A core principal of transit planning is connectivity. Any network is only as good as the strength of its connections, and transit is not excluded. The strongest sort of transit connection is the cross-platform connection, which allows you to hop off your train or bus, cross the platform to your transfer and be on your way. It’s like switching planes in an airport by walking one gate over.

In contrast, a weak transit connection forces riders to leave one station, walk a couple of blocks, and enter another station. Rather than boarding a connecting flight at the gate next to yours, we need to hike across the airport to another terminal entirely. Though this may be tolerable once in a while, as a daily commute it can crush even the hardiest transit enthusiast.

Sadly, SMART has opted against convenience and in favor of soul-crushing. Current plans call for locating the ferry station a half mile from the ferry terminal, requiring transferring riders to either walk along parking lots and unfriendly streets or wait around for a shuttle. A commute that might already involve 2 transfers will become one involving 3.

Larkspur residents, most of whom who won’t even get direct SMART access, rightly complain that this makes little sense. The Station Area Plan for the Larkspur Landing neighborhood calls for relocating the station into the terminal and decries the poor site chosen by the SMART board.

SMART’s draft environmental impact report contained a draft plan (very large PDF) to put the station in the ferry terminal. Back when station sites were being planned, staff created four alternate proposals for Larkspur, including two with better access to the ferry. The best one placed the station adjacent to the current terminal entrance at the end of a half-mile of elevated track. Given the current going rate for elevated rail, this option would cost about $30 million plus land acquisition costs. That’s about one-fifth the cost of the Greenbrae Interchange Project next door.
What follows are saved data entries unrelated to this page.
[DFT-PBEsol] TiRb4Se4 in P-43m, No. 215, at the lattice parameters of Cs4TiSe4 (remark: without LO-TO splitting): highest phonon wavenumber at q = 0 (without LO–TO splitting) = 321 cm-1
[DFT-PBE] L10 AuAg in P4/mmm (remark: without LO-TO splitting): highest phonon wavenumber at q = 0 (without LO–TO splitting) = 146 cm-1
[DFT-PBEsol] CdPbTe2 in P3m1, No. 156 (remark: without LO-TO splitting): highest phonon wavenumber at q = 0 (without LO–TO splitting) = 143 cm-1
[DFT-PBEsol] VS2, nanosheet, in-plane uniaxial ε = +0.75%, ⊥ shortest lattice translation (remark: without LO-TO splitting): highest phonon wavenumber at q = 0 (without LO–TO splitting) = 451 cm-1
[DFT-PBEsol] TaS2, nanosheet, at the lattice parameters of TaSe2 (remark: without LO-TO splitting): highest phonon wavenumber at q = 0 (without LO–TO splitting) = 356 cm-1
[SevenNet-0 (machine-learned potential)] Zr5Hf2N7 in R-3m, No. 166 (remark: without LO-TO splitting): highest phonon wavenumber at q = 0 (without LO–TO splitting) = 498 cm-1
[DFT-PBEsol] ZrBaO3 in I4/mcm, No. 140, -1% uniaxial deformation along [001] (remark: without LO-TO splitting): highest phonon wavenumber at q = 0 (without LO–TO splitting) = 801 cm-1 [measured: unstrained ZrBaO3 (cubic perovskite, Pm-3m): highest zone-centre phonon 516 cm⁻¹ (single crystal, infrared reflectivity with Kramers-Kronig analysis)]
[DFT-PBE] rock-salt HfN (remark: without LO-TO splitting): highest phonon wavenumber at q = 0 (without LO–TO splitting) = 488 cm-1
[DFT-r2SCAN] HfZrN2 in P4/mmm, No. 123 (remark: without LO-TO splitting): highest phonon wavenumber at q = 0 (without LO–TO splitting) = 514 cm-1
[PET-OMat-S (machine-learned potential)] Hg4As2S in P4/mmm, No. 123 (remark: without LO-TO splitting): highest phonon wavenumber at q = 0 (without LO–TO splitting) = 206 cm-1
[PET-OMAD-S (machine-learned potential)] TiZr2HfSi8 in Amm2, No. 38 (remark: without LO-TO splitting): highest phonon wavenumber at q = 0 (without LO–TO splitting) = 453 cm-1
[SevenNet-0 (machine-learned potential)] Na3Cl2Br in P-6m2, No. 187 (remark: without LO-TO splitting): highest phonon wavenumber at q = 0 (without LO–TO splitting) = 209 cm-1
[MACE-MPA-0 (machine-learned potential)] BaSnNb2O6 in P4/mmm (remark: without LO-TO splitting): highest phonon wavenumber at q = 0 (without LO–TO splitting) = 457 cm-1
[SevenNet-0 (machine-learned potential)] TlI, nanosheet (remark: without LO-TO splitting): highest phonon wavenumber at q = 0 (without LO–TO splitting) = 76 cm-1
[DFT-PBE] cubic WO3 (remark: without LO-TO splitting): highest phonon wavenumber at q = 0 (without LO–TO splitting) = 557 cm-1
[GFN1-xTB (tight binding)] CaF2-type CoSi2, -1.5% (001) biaxial strain (remark: without LO-TO splitting): highest phonon wavenumber at q = 0 (without LO–TO splitting) = 349 cm-1
[GFN1-xTB (tight binding)] wurtzite GaN in P63mc, No. 186 (remark: without LO-TO splitting): highest phonon wavenumber at q = 0 (without LO–TO splitting) = 462 cm-1 [measured: highest zone-centre phonon 692 cm⁻¹ (300 K, inelastic x-ray scattering)]
[DFT-PBEsol] In5GaAs6 in P-4m2, at 1.5 GPa (remark: without LO-TO splitting): highest phonon wavenumber at q = 0 (without LO–TO splitting) = 246 cm-1
[RPBE] Zn9ScLu2 in P-3m1, No. 164 (remark: without LO-TO splitting): highest phonon wavenumber at q = 0 (without LO–TO splitting) = 235 cm-1
[MACE-MPA-0 (machine-learned potential)] ZrSiCSn in Pmn21, No. 31 (remark: without LO-TO splitting): highest phonon wavenumber at q = 0 (without LO–TO splitting) = 645 cm-1
[CHGNet 0.3.0+D3(BJ) (machine-learned potential)] InTe in P63/mmc, No. 194 (remark: doubtful: it relaxed to a cell whose proportions differ from the given one's by over 8%; without LO-TO splitting): highest phonon wavenumber at q = 0 (without LO–TO splitting) = 176 cm-1
[DFT-PBEsol] InHf3N4 in Pm-3m, No. 221 (remark: without LO-TO splitting): highest phonon wavenumber at q = 0 (without LO–TO splitting) = 474 cm-1
[PBE+D3(BJ)] ZrSe2 in P-3m1, No. 164 (remark: without LO-TO splitting): highest phonon wavenumber at q = 0 (without LO–TO splitting) = 250 cm-1
[DFT-PBEsol] SnS2, nanosheet, +3% in-plane biaxial strain (remark: without LO-TO splitting): highest phonon wavenumber at q = 0 (without LO–TO splitting) = 333 cm-1
[PET-OMat-S (machine-learned potential)] AlBNAs in R3m, No. 160, -2.25% biaxial (10-10) strain at constant perpendicular cell length (remark: without LO-TO splitting): highest phonon wavenumber at q = 0 (without LO–TO splitting) = 862 cm-1
[PET-OMAD-S (machine-learned potential)] NiAs-type PtSn in P63/mmc (remark: without LO-TO splitting): highest phonon wavenumber at q = 0 (without LO–TO splitting) = 187 cm-1
[MACE-MPA-0 (machine-learned potential)] Pd4GeSi3 in Pm (remark: without LO-TO splitting): highest phonon wavenumber at q = 0 (without LO–TO splitting) = 313 cm-1
[rVV10] SnGeSe2 in Pmn21, on the lattice of SnGeS2 (remark: without LO-TO splitting): highest phonon wavenumber at q = 0 (without LO–TO splitting) = 206 cm-1
[DFT-PBEsol] cubic TaAgO3, -3% (001) biaxial strain (remark: without LO-TO splitting): highest phonon wavenumber at q = 0 (without LO–TO splitting) = 696 cm-1
[CHGNet 0.3.0+D3(BJ) (machine-learned potential)] MnKCsF4 in I4mm, No. 107 (remark: without LO-TO splitting): highest phonon wavenumber at q = 0 (without LO–TO splitting) = 342 cm-1
[PET-OMat-S (machine-learned potential)] VPt7Si5Ge3 in Pm (remark: without LO-TO splitting): highest phonon wavenumber at q = 0 (without LO–TO splitting) = 386 cm-1
[DFT-PBEsol] GeAsSe, nanosheet, +2% in-plane biaxial strain (remark: without LO-TO splitting): highest phonon wavenumber at q = 0 (without LO–TO splitting) = 317 cm-1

Simulation summary

Crystal, Space group, System, Method, Remark, Result, expt.
BaSrHfSnO₆, P4/nmm, -, PBE, -, hole mass (harmonic mean over directions) 1.297 m_e, -
rock-salt LaAs, Fm-3m, at 1 GPa, WC, doubtful, density of states within about 0.2 eV of the Fermi level 0.117 states/eV per atom, -
CuCdInO₃, P3m1, pressurized to 10 GPa, PBEsol, -, density of states within about 0.2 eV of the Fermi level 0.291 states/eV per atom, -
ordered In₀.₈Ga₀.₂P, R3m, -, LDA, doubtful: it includes the strain energy of another functional's geometry, energy of formation -0.2 eV/atom, -
MgZnCd₂O₄, Cmc2₁, -2.4% biaxial strain parallel to (010), CHGNet 0.3.0 (machine-learned potential), -, "energy relative to the unstrained cell 5.413 meV/atom; mean in-plane stress, positive in tension -2.347 GPa", -
InTe, P63/mmc, at 1.5 GPa, LDA, doubtful: it includes the strain energy of another functional's geometry, enthalpy relative to the R3m structure 5.32 meV/atom, -
ordered ZnS₀.₂Te₀.₈, R3m, -, PET-OMat-S (machine-learned potential), without LO-TO splitting, top optical phonon 288 cm-1, -
Hg2Zn2SeSTe2, P3m1, +3% uniaxial strain along [0001], PBEsol, -, "energy relative to the unstrained cell 5.949 meV/atom; uniaxial stress, positive in tension 2.397 GPa", -
wurtzite GaN, P6₃mc, -, PBEsol, -, shear modulus (Hill average) 108.2 GPa; Young's modulus (Hill average) 272.6 GPa; elastic constant C11 346.2 GPa; elastic constant C12 127.4 GPa; elastic constant C13 91.78 GPa, "shear modulus 120 GPa (isotropic average), Young's modulus 308 GPa (single crystal), C11 390 GPa (wurtzite, single crystal, bulk), C12 145 GPa (single crystal, 300 K), C13 106 GPa (wurtzite, single crystal, bulk)"
ordered Ga₁.₅Al₀.₅O₃, Cm, +1.6% biaxial strain parallel to (001), PBEsol, -, volume 11 Å³/atom, -
BaCaRu₂O₆, P4/mmm, -, PBEsol, -, density of states within about 0.2 eV of the Fermi level 0.520 states/eV per atom; spin polarisation near the Fermi level 5.89 %; largest spin moment on one atom 1.161 μB, -
Y₄AgHg₂Cd, R3̄m, using the Y₄AgHg₂In cell parameters, r2SCAN, -, mean distance to the nearest neighbour 3.170 Å; mean distance from the Cd site to its 14 nearest neighbours 3.422 Å, -
Fe3NiSb3As5, Pm, -, AM05, -, spin polarisation near the Fermi level 0.52 %; largest spin moment on one atom 0.547 μB, -
NaMoS₃, Pm3̄m, -, rSCAN, -, volume 21 Å³/atom, -
HgZnSeTe, R3m, -, HSE06, -, computed band gap 0.6 eV, -
Bi3Sb, R3m, +1% biaxial strain in the (0001) plane, PBEsol, -, "energy relative to the unstrained cell 1.668 meV/atom; mean in-plane stress, positive in tension 0.797 GPa", -
ordered Hg₀.₅Zn₀.₅S, P3̄m1, -, PBEsol+D3(BJ), doubtful: it relaxed to a cell whose proportions differ from the given one's by over 8%, energy of formation -0.4 eV/atom, -
Eu₃Pt₄Ge₁₆, I4/mmm, -, PBE+U, -, energy of formation -0.4 eV/atom, -
RbK₂Mn₂F₇, I4/mmm, -, PBE+U, -, "computed gap between filled and empty bands at the mesh's k-points, which can be wider than the band gap (0 if under 0.1 eV) 3.99 eV", -
YCo5, P6/mmm, +0.75% biaxial strain in the (0001) plane, PBEsol, -, net moment 1.2 μB/atom, unstrained YCo5 (P6/mmm): saturation moment per atom 1.383 μB (low-temperature magnetization)
Mo₃Pt, Pm3̄m, -, PBEsol, -, volume 15 Å³/atom, Mo3Pt (Pm-3n): volume 15.50 Å³/atom (diffraction)
alpha-quartz GeO2, P3221, -, PBEsol, -, mean electron mass 0.42 m_e, -
GdFe₁₀Si₂, Immm, -, PBE+U, -, energy of formation -0.2 eV/atom, -
CoNiO₄, -, "two-dimensional structure, uniaxial Δa/a_0 = -2%, with a the shortest lattice vector", PBE, -, net moment 0.2 μB/atom, -
Tl₃AlGa₂S₃Se₃, Cm, -, rVV10, -, energy of formation -0.4 eV/atom, -
LiCoNbO4, P4322, -, HSE03, -, net moment 0.4 μB/atom, -
ordered Si₂.₅Ge₀.₅C₂, R3m, pressurized to 5 GPa, PBEsol, doubtful: the cell's symmetry or starting geometry may have kept it from a lower structure, density of states within about 0.2 eV of the Fermi level 0.231 states/eV per atom, -
CuAu-I ordered InGaAs2, P-4m2, +1% uniaxial strain along [110], PBEsol, without LO-TO splitting, top optical phonon 236 cm-1, -
Hg₄SSeTe₂, P3m1, -, PET-OMAD-S (machine-learned potential), -, elastic constant C44 10.16 GPa; Poisson's ratio (Hill average) 0.378; longitudinal speed of sound in a polycrystal 2.780 km/s; transverse speed of sound in a polycrystal 1.232 km/s; elastic Debye temperature 132.2 K, -
Sr3ZrHfTiO9, Amm2, -, r2SCAN, -, computed band gap 3.0 eV, -
Au₂CoSn, P6̄m2, -, PET-OMat-S (machine-learned potential), not the ground state; doubtful: it relaxed to a cell whose proportions differ from the given one's by over 8%, energy of formation 0.2 eV/atom, -
MgBi₂O₅, Cmcm, pressurized to 9 GPa, PBEsol, -, lattice constant a 4.195 Å; lattice constant b 10.39 Å; lattice constant c 10.53 Å; density 7.559 g/cm³; mean distance to the nearest neighbour 2.073 Å; shortest distance from O to its first shell of neighbours 1.971 Å, -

Simulation summary

| Formula | Space group | Case | Method | Remark | Result |
|---|---|---|---|---|---|
| CrPO₅ | Cc, #9 | tungsten replacing chromium, 1 out of 4 | HSEsol | - | calculated widest gap in the density of states around E_F 2.252 eV; calculated energy gap between occupied and unoccupied states 2.252 eV; total spin magnetic moment of the cell 4 Bohr magnetons; highest spin magnetic moment among all atomic sites 1.662 Bohr magnetons |
| yttrium copper silicide (YCu₂Si₂) | I4/mmm, #139 | (100)-oriented surface, t_film = 3.9 Å | r²SCAN | - | surface energy 1.70 J/m2 |
| Bi₃AsSe₃(010) surface | P2₁/m, #11 | t_film = 10.5 Å | GGA-PBEsol | - | E_vac − E_CBM 4.59 eV |
| Ba₆IrPtAu₂ intermetallic | R3, #146 | - | DFT-LDA | doubtful: it includes the strain energy of another functional's geometry | E_form -0.43 eV per atom |
| ordered Cd₀.₅Zn₀.₅S | - | film with its surfaces parallel to the (110) planes, ~10 Å thick ({21-30} of the parent hexagonal lattice), outermost S replaced by Se | HISS | - | calculated minimum vertical band gap 2.931 eV |
| Ba₆SrCa₅Mg₄ intermetallic | C2/m, #12 | - | r²SCAN | - | E_form -0.01 eV per atom |
| As2S2Se | P21/c | sheet, 1 layer | HSE06+D3 | - | valence band maximum below the vacuum level 6.23 eV |
| Ba₅NbN₄F₂ | Amm2, #38 | carbon replacing nitrogen (4-fold site), 1 out of 16 | r²SCAN | - | near-Fermi-level density of states (DOS, window half-width ≈ 0.4 eV) 0.183 states/eV per atom |
| rock salt ZrN | Fm3̄m, #225 | neutral vacancy on the zirconium sublattice, 32-atom supercell, N-rich conditions | MACE-MPA-0 (machine-learned potential) | - | formation energy -0.59 eV |
| TaWAu intermetallic | P4/nmm, #129 | (100)-oriented surface, t_film = 6.6 Å | r²SCAN+SOC | - | surface energy 2.72 J/m2 |
| yttrium indium selenide (Y₄InSe₃) | I4/mmm, #139 | - | GGA-PBEsol | - | calculated bandgap energy 0.00 eV |
| Y₂Pt₃CuGa₄ intermetallic | P4̄m2, #115 | neutral antisite copper on the platinum sublattice (5-fold site), 30-atom supercell | GGA-PBEsol | doubtful: it relaxed to a cell whose proportions differ from the given one's by over 8% | near-Fermi-level density of states (DOS, window half-width ≈ 0.4 eV) 0.519 states/eV per atom |
| TaNbSi₃C₅ | P3m1, #156 | neutral lithium interstitial, 40-atom supercell, referenced to the pure elements | PET-OMat-S (machine-learned potential) | - | formation energy 0.46 eV |
| X2-Sc₂SiO₅ | - | neutral silicon self-interstitial, 32-atom supercell, referenced to the pure elements | DFT-LDA | - | formation energy 4.38 eV |
| platinum telluride (PtTe) | R3̄m, #166 | - | HSE06+D3(BJ) | - | near-Fermi-level density of states (DOS, window half-width ≈ 0.4 eV) 0.367 states/eV per atom |
| LaNi2Zn5 | - | (010) film, about 7 Å thick (on the ordered crystal's own axes), with Cd for the outermost Zn | optB88-vdW | doubtful | near-Fermi-level density of states (DOS, window half-width ≈ 0.2 eV) 0.589 states/eV per atom |
| magnesium yttrium nickel silicide (MgYNi₂Si₂) | P3̄m1, #164 | (101̄0)-oriented surface, t_film = 7.0 Å | r²SCAN | - | near-Fermi-level density of states (DOS, window half-width ≈ 0.2 eV) 0.533 states/eV per atom |
| chromium silicide (CrSi₂) | Fddd, #70 | (010)-oriented surface, t_film = 9.5 Å | r²SCAN | - | net magnetization 0.27 μB/atom |
| Pb₄CdSTe₄ | P1̄, #2 | neutral vacancy on the lead sublattice (next to 3 S and 3 Te), 30-atom supercell | HSE | - | calculated widest gap in the density of states around E_F 1.240 eV; calculated energy gap between occupied and unoccupied states 0.000 eV |
| Hf3S3Se2Te | - | neutral S vacancy in a sheet, 36-atom cell | HSEsol | doubtful | E_vac − E_CBM 4.62 eV |
| lithium gold phosphide (LiAuP₂) | C2/m, #12 | (010)-oriented surface, t_film = 8.0 Å | TM | doubtful: it includes the strain energy of another functional's geometry | surface energy 0.95 J/m2 |
| ordered YTe₀.₅S₀.₅(112̄0) surface | P6₃/mmc, #194 | t_film = 4.0 Å | GGA-PBEsol | - | work function φ 3.62 eV |
| BaLa2O2 | I4/mmm | (101) surface, 4.1 Å film | WC | - | near-Fermi-level density of states (DOS, window half-width ≈ 0.2 eV) 0.641 states/eV per atom |
| ZnPVO₅ | C2/c, #15 | neutral vacancy on the phosphorus sublattice, 32-atom supercell, referenced to the pure elements | HSE | - | formation energy 7.11 eV |
| B20 NiSi | P213 | In substituting for Ni, 1 in 16 | DFT-LDA | doubtful: it includes the strain energy of another functional's geometry | energy of substitution 4.62 eV |
| scandium gallium oxide (Sc₃GaO) | Pmmm, #47 | - | r²SCAN | - | K_0 99 GPa |
| Bi₃As₅Te₆ | Pm, #6 | - | r²SCAN | - | ΔH_mix relative to Bi₄Te₃ (R3̄m) and As₄Te₃ (R3̄m) 11.84 meV per atom |
| BaRhPtIn₂ intermetallic | P4/nmm, #129 | (100)-oriented surface, t_film = 4.6 Å | r²SCAN+SOC | - | work function φ 3.29 eV |
| TaW₇ intermetallic | P4̄m2, #115 | - | r²SCAN+SOC | - | near-Fermi-level density of states (DOS, window half-width ≈ 0.4 eV) 0.459 states/eV per atom |
| In₅Sn₂Bi₄ intermetallic | P2/m, #10 | (001)-oriented surface, t_film = 11.0 Å | HSE | doubtful: it includes the strain energy of another functional's geometry | surface energy 0.28 J/m2 |
| Pt₃Ni intermetallic | P6̄m2, #187 | - | HSE | - | near-Fermi-level density of states (DOS, window half-width ≈ 0.4 eV) 0.511 states/eV per atom; spin polarisation near the Fermi level -6.64 %; highest spin magnetic moment among all atomic sites 1.360 Bohr magnetons |
| Ba₂TeH₂ | I4/mmm, #139 | - | DFT-LDA | - | C44 21.63 GPa; Poisson's ratio ν_H in the Hill approximation 0.279; polycrystalline P-wave velocity 3.522 km/s; polycrystalline transverse sound velocity 1.950 km/s; θ_D from the mean sound velocity 221.8 K |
[RPBE] isolated Ir adatom at an Ge-alloyed A-type step edge on Ir(111) (Ge in alternate edge sites) (remark: the same calculation in r2SCAN+rVV10 missed its lab check on barriers; the adatom is metastable, as it's lower once it enters or rearranges the surface; it may sink or react before it hops; the added element's arrangement is assumed): migration barrier on the upper terrace, by hopping = 0.299 eV, energy barrier for hops parallel to the step, at its lower edge = 1.007 eV, energy barrier for an adatom at the upper step edge to hop down to the lower terrace = 0.076 eV, ΔE_ES for the hopping mechanism, E_TS(descent) − E_TS(terrace) = -0.343 eV, step-edge exchange barrier for downward transport, referenced to the adatom at the upper edge = 0.076 eV, Ehrlich-Schwoebel (ES) barrier, exchange mechanism, as descent saddle minus terrace saddle = -0.343 eV
[r2SCAN+rVV10] bare Ru(0001) surface, reaction MoOF4 → MoF4* + O*, 1.01 nm² surface unit cell (remark: this method missed its lab check on barriers; a lower path may exist; a structure isn't fully relaxed; an unconfirmed saddle; the adsorbed molecule has a nearly broken bond): surface reaction barrier starting from the adsorbed state = 0.40 eV
[r2SCAN + T-matrix and Boltzmann transport] monoclinic HfO2, point defect F(O), O site with CN = 3, q = -1, defect conc. 1E20/cm3, T = 300 K, relaxation-time approx., excl. free-carrier scattering (remark: this method missed its lab check on dopants that give free carriers; the defect's scattering is probably a little low; the change in the bonds probably reaches beyond the atoms calculated; the host's anharmonic force constants fit less well than usual; sensitive to a small gap between the defect's levels): vibrational frequency below which modes carry 50% of the phonon heat flux = 2.1 THz, phonon mean free path (MFP) at which cumulative κ reaches 50% of the total = 42 nm
[ωB97M-V on a saddle from the learned potential OrbMol-v2] gas-phase oxidative addition MoCp(CO)(NO) + H2 → MoH2Cp(CO)(NO) (remark: not checked against measurements; DFT didn't confirm this saddle): electronic energy of the transition state for step 1 of 2 on the singlet pathway relative to the separated reactants = -3.2 kJ mol⁻¹, electronic energy of the transition state for step 2 of 2 on the singlet pathway relative to the separated reactants = -111.6 kJ mol⁻¹
[r2SCAN+rVV10] Si0.5Ge0.5(100)-(2×1), with one F on each dimer atom, etch step (*Ge)2(*GeF)SiF + HF(g) → (*Ge)(*GeF)SiF2 + *GeH (HF breaking the Si-Ge back bond), at the Si that starts bonded to F at 1.59, Ge at 2.38, Ge at 2.38 and Ge at 2.46 Å, whose 2.38 Å bond breaks, 1.22 nm² cell (remark: one random arrangement of the alloy): dipole change Δμ per cell along the outward surface normal (TS minus starting surface) = 0.11 e Å, TS Hirshfeld charge (reacting Ge atom) = -0.07 e, TS Hirshfeld charge (reacting Si atom) = 0.28 e, TS Hirshfeld charge (reacting F atom) = -0.03 e, TS Hirshfeld charge (reacting H atom) = 0.11 e, out-of-plane dipole change per cell with the reaction products still adsorbed (relative to the surface before reaction, positive outwards) = 0.01 e Å
[PBEsol + Boltzmann transport with a constant mean free path] C15 YIr2 [Fd-3m, #227], crystal structure from r2SCAN (remark: not checked against measurements): three-axis-averaged transverse orbital Δρ/ρ(0) at Bℓ = 100 T nm (ℓ the mean free path) = 4.8 %, three-axis-averaged transverse orbital Δρ/ρ(0) at Bℓ = 1000 T nm (ℓ the mean free path) = 94 %, longitudinal orbital magnetoresistance Δρ/ρ at Bℓ = 100 T nm, averaged over three axes = 1.3 %, longitudinal orbital magnetoresistance Δρ/ρ at Bℓ = 1000 T nm, averaged over three axes = 17 %
[transition-state theory on optB88-vdW//r2SCAN+rVV10] a-SiO2 slab with 4.1 surface OH per nm², reaction C2H5O* + H* → EtOH at a full inhibitor layer of ethanol (bound by EtOH + OH* → C2H5O* + H2O; 3.4 per nm²), 1.45 nm² surface unit cell (remark: r2SCAN+rVV10 missed its lab check on layers' densities and losses; a lower path may exist; one patch of a glass that a learned potential made; the adsorbed product is no minimum; the loss may only thin the layer; the products lie above the transition state; the slab has a lower form): log10(r_net / s⁻¹) per site at 150 °C, competing reactions neglected = -8.2, log10(r_net / s⁻¹) per site at 250 °C, competing reactions neglected = -3.4, log10(r_net / s⁻¹) per site at 350 °C, competing reactions neglected = -0.2, log10(r_net / s⁻¹) per site at 450 °C, competing reactions neglected = 1.8
[r2SCAN+rVV10 on rev-vdW-DF2 geometries] bare TiN(100), ordered monolayer of the sulfonic acid C12H26O3S (R-SO3H → RSO3* + ½ H2, R = dodecyl), 3.74 molecules per nm², 1 per cell (remark: not checked against measurements): grafting energy per molecule from the vapour onto the ungrafted surface (favourable when negative) = -3.87 eV, work function Φ of the uncoated substrate = 2.80 eV
[r2SCAN+rVV10] bare NiAl(110), O atom (in CO; bonded to C) of reacted Cr(CO)6 (split into C5CrO5 (on Al and Ni) and CO (on Ni)), coverage 1.08 per nm² (remark: other products may be lower): bond distance R(O–C) = 1.15 Å, height above the topmost non-hydrogen atom of the adsorbate-free surface = 2.9 Å
[harmonic transition-state theory on optB88-vdW//rev-vdW-DF2] elementary step Al(CH3)3Cl* → Al(CH3)3* + Cl* at the Al/Co-terminated (110) surface of CoAl (remark: the same calculation in rev-vdW-DF2 missed its lab check on barriers; the barrier may be too low, as DFT didn't follow the whole path): log10 of the forward rate constant in s⁻¹ at 200 °C = 11.7, log10 of the forward rate constant in s⁻¹ at 300 °C = 11.9, log10 of the forward rate constant in s⁻¹ at 400 °C = 12.1, log10 k_b (s⁻¹ per site, unit coverages) at 300 °C = 9.4
[ωB97M-V//ωB97X-D3(BJ)] polar dissociation of an isolated MnH(CO)5 molecule to Mn(CO)5⁺ and H⁻ by electron impact (remark: not checked against measurements; far from the other functionals): thermodynamic threshold energy at 0 K = 9.20 eV
[HSE06 on r2SCAN+rVV10 geometries] m-ZrO2 (space group P21/c) with substitutional Y at 6.25% and Ce at 3.12% of cation sites plus charge-compensating vacancies at 1.56% of O sites, unstressed, disorder represented by a single Zr29Y2CeO63 quasirandom cell (remark: not checked against measurements): ΔE relative to the polar Pca2_1 phase = -41.9 meV per formula unit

Yet at the request of the Larkspur City Council (PDF), SMART went for the station plan staff explicitly recommended against. The city complained that the removal of two buildings would require modifying the plan that governs Marin Country Mart, and that an elevated rail line would obstruct views of the Bay. They also were concerned about cost, though Larkspur wouldn’t need to pay for the extension. Another concern raised earlier by staff is that a station in the ferry terminal would make extensions to Corte Madera or San Quentin more difficult.

Though these concerns are well-intentioned and should be addressed in any plan to relocate the station, it’s foolish to scuttle a dramatic service improvement over parking lots and fantasy expansions that are decades from reality.

And here is where we have a new opportunity. By splitting construction of the line in two, SMART has given Larkspur residents a chance to change that seven-year-old bad decision. Nobody likes to run across an airport to catch a plane, and no commuter likes to walk across a half-mile of parking lots and traffic to make a transfer. Larkspur needs reverse its earlier request and demand a world-class transit connection, and residents should ask for the same. And SMART should listen.